The Art Of Mom Small Talk

This post is written by Marianne Hayes. She  is a longtime freelance writer and essayist who lives in Los Angeles with her husband and two daughters. You can read about her adventures in motherhood on her blog, With Kids In Hand.

If there’s one thing my husband hates, it’s making small talk with strangers. It’s not that he doesn’t know how to talk to people – quite the opposite, actually. When within the boundaries of a clear, purposeful conversation, Mike is authoritative. Articulate, even. It’s the insignificant exchanges, the meaningless back-and-forth with another parent in the grocery store line, that leave my husband fumbling and uncomfortable.

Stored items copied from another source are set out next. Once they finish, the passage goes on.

AgTi2(AsO4)3 (R-3c) | r²SCAN | electron density of states mass 8.2 m_e | effective density of conduction states at 300 K 5.9e+20 per cm³ | distance to the next conduction band 0.06 eV | hole mass 5.8 m_e | hole density of states mass 9.3 m_e | effective density of valence states at 300 K 7.1e+20 per cm³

Computed values

- Ni12Pt2MoCr (Cmmm): PBEsol+DMFT largest lasting moment of a d shell in the paramagnet 3.217 μB, largest instantaneous moment of a d shell 3.563 μB
- Al2CuY (C2/m), neutral Cu monovacancy (site 2 of 2), 36-atom cell, from the pure elements: MACE-MPA-0 (machine-learned potential) defect formation energy 0.92 eV
- Ni9Mn3Pd2Fe (Imm2): DFT (PBEsol) density 9.275 g/cm³, mean distance to the nearest neighbour 2.481 Å, lattice constant a 3.473 Å, lattice constant b 7.755 Å, lattice constant c 12.79 Å, mean distance from Fe to its 12 nearest neighbours 2.519 Å
- BaCa2Br6 (P-31m), (11-20) surface, 11.0 Å film: vdW-DF2 (remark: doubtful: it includes the strain energy of another functional's geometry) surface energy 0.32 J/m²
- Ir2BaBAs (100) (I4mm), 9.9 Å film: DFT (PBEsol) work function 3.78 eV
- In3TlCu4Te8 (C2): DFT (PBEsol) volume 29.9 Å³ per atom
- ScOI (C2/m), sheet, 1 layer: HSE06+D3 electron affinity 3.22 eV
- SrBa3 (11-20) (P-6m2), 8.6 Å film: LDA (VWN) (remark: doubtful: it includes the strain energy of another functional's geometry) surface energy 0.44 J/m²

Computed values

- indium nitride, (10$\bar{1}$0) biaxial strain, ε = -2.25%: GFN1-xTB (tight binding) V/N 17.0 A^3/atom; vs experimental value: unstrained InN (P63mc): volume 15.39 Å³/atom (diffraction)
- Si4GeSn3 (R3m): PBE V/N 26.5 A^3/atom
Simulation summary

Compound	Space group	Functional	Result	measured
Mg<sub>3</sub>WO<sub>6</sub>	R-3	HSE06	calculated smallest valence-to-conduction band separation at the same k-point 4.91 eV; calculated band gap with SOC 4.74 eV	-
NaScTe<sub>2</sub>	R-3m	HSE06	calculated smallest valence-to-conduction band separation at the same k-point 2.15 eV	-
In<sub>4</sub>Sn<sub>3</sub>O<sub>12</sub>	P-1	HSE06	calculated smallest valence-to-conduction band separation at the same k-point 2.80 eV	In4Sn3O12 (R-3): optical gap = 3.5 eV (rough estimate from transmission spectrum, degenerate n-type sputtered film, optical transmission)
AsS<sub>3</sub>	I2<sub>1</sub>3	HSE06	calculated smallest valence-to-conduction band separation at the same k-point 3.15 eV	-
In<sub>2</sub>SiF<sub>6</sub>	Fm-3m	HSE06	calculated smallest valence-to-conduction band separation at the same k-point 4.58 eV; calculated band gap with SOC 4.56 eV	-
Sr2La2NiO7	C2	HSEsol	calculated smallest valence-to-conduction band separation at the same k-point 3.43 eV; calculated band gap with SOC 3.36 eV; theoretical density 6.55 g/cc; E<sub>hull</sub> (compound itself excluded from the hull) 35 meV atom⁻¹	-
Ca2ZrO3	P63/mmc	r2SCANh	calculated smallest valence-to-conduction band separation at the same k-point 1.46 eV; calculated band gap with SOC 1.20 eV; theoretical density 4.73 g/cc; E<sub>hull</sub> (compound itself excluded from the hull) 88 meV atom⁻¹	-
RbLaO2	R-3m	HSE06	calculated smallest valence-to-conduction band separation at the same k-point 4.86 eV; calculated band gap with SOC 4.76 eV	-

The interesting thing about having two young children is that they serve as an open invitation for such talk, a magnet for unsolicited chitchat. As long as I’m pushing the stroller, I’m pretty much guaranteed the opportunity to do the one thing all moms love to do: talk about their kids.

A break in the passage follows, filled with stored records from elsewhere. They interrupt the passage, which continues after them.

DFT results

Calculations on NaAgAl2S4 [I-4] ((001)-plane biaxial strain: -1%) with r²SCAN yield a minimum optical phonon frequency ω_min at the Γ point (imaginary modes negative) of 59.25 1/cm.
With PET-MAD-S 1.6 (machine-learned potential), we obtain for In4SSe5 [C2/m] a formation energy from the elements of -0.63 eV per atom.
With HSE06, we obtain for Mg3Cd [Fm-3m] a formation energy from the elements of -0.03 eV per atom. Experiment gives Mg3Cd (D019, P63/mmc) a formation enthalpy of -0.058 eV/atom.
With HSE06, we obtain for BaPdGeSi2 [I4mm] a bulk modulus K of 79 GPa.
Calculations on BaMg2Au [Cmcm] with MACE-MPA-0 (machine-learned potential) yield a minimum optical phonon frequency ω_min at the Γ point (imaginary modes negative) of 43.88 1/cm.
Calculations on TaW2MoSi8 [Pmmm] with HSE06 yield a calculated electronic band gap of 0.00 eV.
With r²SCAN, we obtain for NbCu2 [P6/mmm] an a-axis length of 4.259 angstrom, a unit-cell parameter c of 2.586 angstrom, a density of 8.990 g/cm^3, a mean nearest-neighbour distance of 2.502 angstrom and an average distance from Cu to its 11 nearest neighbors of 2.656 angstrom.
Calculations on Al3GaC2O2 [Fmm2] (+1.6% axial strain in the [010] direction) with r²SCAN yield a first-shell Ga bond distance (max.) of 1.906 angstrom and a ⟨ε⊥⟩ of -0.466 %.
With GGA-PBEsol, we obtain for Sc2InAlN4 [Cmmm] (remark: doubtful) an εs of 44.7.
With SevenNet-l3i5 (machine-learned potential), we obtain for Ru2RhCo [P2/m] an average volume per atom of 13.3 Å³/atom.
With r2SCAN+D3(BJ)-ATM, we obtain for CaO3 [Aea2] a formation energy from the elements of -1.58 eV per atom.
With MS-PBEl, we obtain for Rb2In2PbSn [P4mm] (remark: doubtful) a near-Fermi-level density of states (DOS, window half-width ≈ 0.4 eV) of 0.289 states/eV per atom.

Any mother who denies this to be true is a liar. It is true. We love it. We’re convinced our kids are spectacular and seize any chance to drive that point home to any cashier, bank teller or other parent who’s even halfheartedly willing to listen.

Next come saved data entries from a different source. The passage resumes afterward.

Within vdW-DF-C09, AgBaO₄P (I4̄) (remark: doubtful: it relaxed to a cell whose proportions differ from the given one's by over 8%) is found to have a volume of 18 Å³ per atom.
CH3GeNO (Pnma) was studied in HSE06+D3, where its longest distance from Ge to its first shell of neighbours equals 1.516 Å.
Cu9Hg2Ge (P4/mmm) was studied in HISS, where its computed band gap equals 0.0 eV.
Within HSE, ordered Tl₂S₀.₅Se₀.₅ (C2/m) (-2.4% biaxial strain in the (010) plane) is found to have a density of states within about 0.2 eV of the Fermi level of 0.044 states/eV per atom.
CrFe5Al2 (I4/mmm) (+2.4% uniaxial strain along [001], other dimensions held) was studied in PBEsol+DMFT, where its largest lasting moment of a d shell in the paramagnet equals 1.898 μB and its largest instantaneous moment of a d shell equals 2.375 μB.
ordered Zr₀.₅Ti₀.₅Ir₂Cu (P4/mmm) (at 6 GPa) was studied in r²SCAN, where its density of states within about 0.4 eV of the Fermi level equals 0.695 states/eV per atom.
RbLiPtF6 (P312) was studied in SevenNet-0 (machine-learned potential), where its shear modulus (Hill average) equals 10.82 GPa, its Young's modulus (Hill average) equals 28.49 GPa, its elastic constant C11 equals 43.68 GPa, its elastic constant C12 equals 22.83 GPa, its elastic constant C13 equals 16.31 GPa and its elastic constant C33 equals 37.58 GPa.
K2NiPbO4 (P2/m) was studied in PBEsol+DMFT, where its largest lasting moment of a d shell in the paramagnet equals 1.893 μB and its largest instantaneous moment of a d shell equals 1.926 μB.
Within r2SCAN+D3(BJ), LiO₂P (P2₁/m) is found to have a volume of 11 Å³ per atom.
Within r2SCAN+D3(BJ), ordered VPtS₃Te₀.₅Se₀.₅ (P1) (no spin) is found to have a density of states within about 0.4 eV of the Fermi level of 0.454 states/eV per atom and an energy relative to the ferromagnetic start of 275.3 meV per V atom.
Within r²SCAN, Cu2In5 (C2/m) is found to have a computed band gap of 0.0 eV.
Cu₂O₄Sr (I4₁/a) (+2.4% shear strain between [110] and [001]) was studied in r²SCAN (remark: doubtful: two programs disagree under PBEsol), where its mean electron effective mass equals 5.88 electron masses.
Sc2CuInO5 (P3m1) was studied in rev-vdW-DF2, where its formation energy equals -2.4 eV per atom.
CoMn₂Ni₃ (Cmmm) was studied in SOGGA, where its net magnetic moment equals 1.3 μB per atom.
K₂P₂Rb₂Zn (R3̄m) was studied in GGA-PBEsol (remark: without LO-TO splitting), where its highest zone-center phonon frequency equals 408 cm⁻¹.
ordered K₀.₂₅Rb₀.₇₅I (Cmmm) was studied in r²SCAN, where its volume equals 49 Å³ per atom.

This is precisely why I’ve come to thrive on small talk. I don’t mind filling the silence between myself and a stranger with aimless, idle talk about the kids. In fact, I kind of love it. When I bump into Lynn, the elderly widow from down the hall, and she asks how my girls are getting on, I’m giddy. Even if she’s just being polite and thinks my kids are trolls, I’ll still take the bait every time.

Perhaps it’s the mere act of connecting with another by way of our children. The way Lynn lights up as she tells me about her adult son’s new job promotion, her voice brimming with pride. It is inthese moments that I feel the tug of a common thread that runs through the both of us.

We are mothers, and we get it.

Mike, on the other hand, dreads these conversations. Rushing through the lobby with his hood up like a celebrity ducking the paparazzi, he’s actually made us exit our building through the back service door to avoid being cornered by a chatty doorman. “What’s the big fuss?” I’ll say. “People just love talking about the girls, is that so bad?”

But my husband’s expression says more than his words, implying that maybe it’s just me who loves to gab about the kids. Even if he’s right, I feel like there are worse things a mother could be guilty of.